State Treasurer John Chiang stopped short of endorsing the idea but said his office would work with the state attorney general to examine how a weed bank might function for California’s emerging pot economy, estimated to grow to $7 billion.
Legal pot sales kicked off in California on Jan. 1. However, many banks don’t want anything to do with cannabis money for fear it could expose them to legal trouble from the federal government, which still lists marijuana as illegal.
That means a lot of pot business is conducted in cash, sometimes tens of thousands of dollars, which is risky for cannabis workers and the public.
Is a public bank a solution?
“Maybe,” said Chiang, a Democratic candidate for governor.
Completing the study is expected to take about a year.
However, the idea comes with formidable risks that were outlined in a state report last year, including unknown startup costs, the probability of losses for several years or more that California taxpayers would have to cover and trouble obtaining federal regulatory approval.
Another problem: The Trump administration has signaled a potentially more aggressive approach to marijuana prosecution by U.S. prosecutors.
That federal action “casts into turmoil a newly established industry that is creating jobs and tax revenues,” Chiang said.
The shortage of banking services means sellers and growers must often do without commonplace conveniences such as writing checks or obtaining a loan. In Los Angeles, officials have seen bags of cash as large as $300,000 come through the door to cover pot taxes.
According to the state report last year, the Bank of North Dakota is the nation’s only deposit-holding, publicly owned financial institution. It has one office and offers limited retail banking services.
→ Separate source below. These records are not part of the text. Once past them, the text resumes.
Computed values

gamma''-NbNi3 [I4/mmm], -1% uniaxial strain along [001] by PET-OMat-S (machine-learned potential) → volume per atom 12.4 Å³/atom; vs measured: unstrained NbNi3 (I4/mmm): volume = 12.14 Å³/atom (diffraction)
Mg4ZnSe5 [R3m], +1.5% uniaxial strain along [1-100] by GGA-PBEsol → volume per atom 25.5 Å³/atom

{"compound": "Al1 Bi1 Cd1 Te1", "space_group": "R3m, No. 160", "system": "n-type conduction", "method": "r²SCAN + SOC", "remark": "The undoped crystal's own electrons and holes change the coefficient by 10 μV/K or more up to 10¹⁸ per cm³ at 600 K and up to 10¹⁸ at 900 K, and the second set's often at heavier doping and lower temperature too. Those values hang on the gap, and on giving electrons and holes the same relaxation time. r2SCAN can close a real gap. HSE06 gives these bands a gap of 0.08 eV", "absolute Seebeck coefficient S(T = 300 K) at doping level N = 1e+18 cm⁻³ [uV/K]": -66, "absolute Seebeck coefficient S(T = 300 K) at doping level N = 1e+19 cm⁻³ [uV/K]": -37}
{"compound": "SrAl4O7 (strontium dialuminate)", "space_group": "Pmn21, No. 31", "method": "r²SCAN", "C11 [GPa]": 115, "C12 [GPa]": 19.3, "C13 [GPa]": 11.7, "C22 [GPa]": 96.9, "C23 [GPa]": 8.3, "C33 [GPa]": 104}
{"compound": "Y2MgSe4", "space_group": "Fd-3m", "method": "r²SCAN+rVV10", "V/N [Å³ per atom]": 27.8}
{"compound": "LiNbO3-type zinc metagermanate", "system": "hole transport", "method": "HSE06 + SOC", "absolute Seebeck coefficient S(T = 600 K) at doping level N = 1e+18 cm⁻³ [uV/K]": 803, "absolute Seebeck coefficient S(T = 600 K) at doping level N = 1e+19 cm⁻³ [uV/K]": 605, "absolute Seebeck coefficient S(T = 600 K) at doping level N = 1e+20 cm⁻³ [uV/K]": 407, "absolute Seebeck coefficient S(T = 600 K) at doping level N = 1e+21 cm⁻³ [uV/K]": 210}
{"compound": "Fe2 Mn1 Na1 O12 P3", "space_group": "C2/c, No. 15", "method": "r²SCAN+U and HSE06", "high-frequency dielectric constant ε_∞": 3.26, "ε_ion": 6.77, "refractive index": 1.81, "optical birefringence": 0.073, "normal-incidence reflectance below the band gap": 0.083, "clamped-ion polarisability [Å³ per formula unit]": 22.6, "expt.": "refractive index 1.835 (alluaudite, at 589 nm, greatest principal value, natural sample, Fe/Mn = 2.29)"}
{"compound": "O8 Pd4 Sr1", "space_group": "R-3m, No. 166", "system": "at a temperature of 600 K", "method": "r²SCAN", "median velocity of phonons carrying heat along the worst-conducting direction [km/s]": 1.8, "median relaxation time τ of the heat carriers in the most thermally resistive direction [ps]": 9.1}
{"compound": "Al1 Bi1 S3", "space_group": "P21/c, No. 14", "method": "r²SCAN + SOC", "Seebeck coefficient S of the undoped material at 900 K [uV/K]": 293}
{"compound": "Y5Ge4", "space_group": "Cmce", "system": "at 300 K", "method": "r²SCAN", "50% thermal conductivity accumulation frequency at 100 nm grain size [cm-1]": 60, "90% thermal conductivity accumulation frequency at 100 nm grain size [cm-1]": 138}
{"compound": "KMnCl3 (potassium manganese trichloride)", "space_group": "Pnma, No. 62", "method": "r²SCAN+U and HSE06", "high-frequency dielectric constant ε_∞": 2.95, "ε_ion": 6.10, "refractive index": 1.72, "optical birefringence": 0.006, "normal-incidence reflectance below the band gap": 0.070, "clamped-ion polarisability [Å³ per formula unit]": 11.7}
{"compound": "Bi1 Ca1 N1 Sr2", "space_group": "P4/mmm, No. 123", "system": "at a temperature of 600 K", "method": "r²SCAN+rVV10", "median mean free path of heat-carrying phonons [nm]": 2.7, "κ-weighted median phonon speed [km/s]": 2.1, "median phonon scattering time for heat-carrying modes [ps]": 2.1}
{"compound": "K1 O2 Y1", "space_group": "R-3m, No. 166", "system": "n-type conduction", "method": "HSE06 + SOC", "absolute Seebeck coefficient S(T = 600 K) at doping level N = 1e+18 cm⁻³ [uV/K]": -639, "absolute Seebeck coefficient S(T = 600 K) at doping level N = 1e+19 cm⁻³ [uV/K]": -442, "absolute Seebeck coefficient S(T = 600 K) at doping level N = 1e+20 cm⁻³ [uV/K]": -249, "absolute Seebeck coefficient S(T = 600 K) at doping level N = 1e+21 cm⁻³ [uV/K]": -93}
{"compound": "AgBi2S3Cl", "space_group": "P21/m", "method": "r²SCAN", "specific heat at constant volume at 298 K [J g⁻¹ K⁻¹]": 0.253}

Chiang compared the problem in California to conditions that led to the creation of the North Dakota bank in 1919.
At that time “private banks failed to promote agriculture, commerce and industry in the rural state, so the public bank was created,” he said. The failure to meet the needs of the multibillion-dollar cannabis industry in California “could well turn out to be the catalyst that vaults public banking into a reality here.”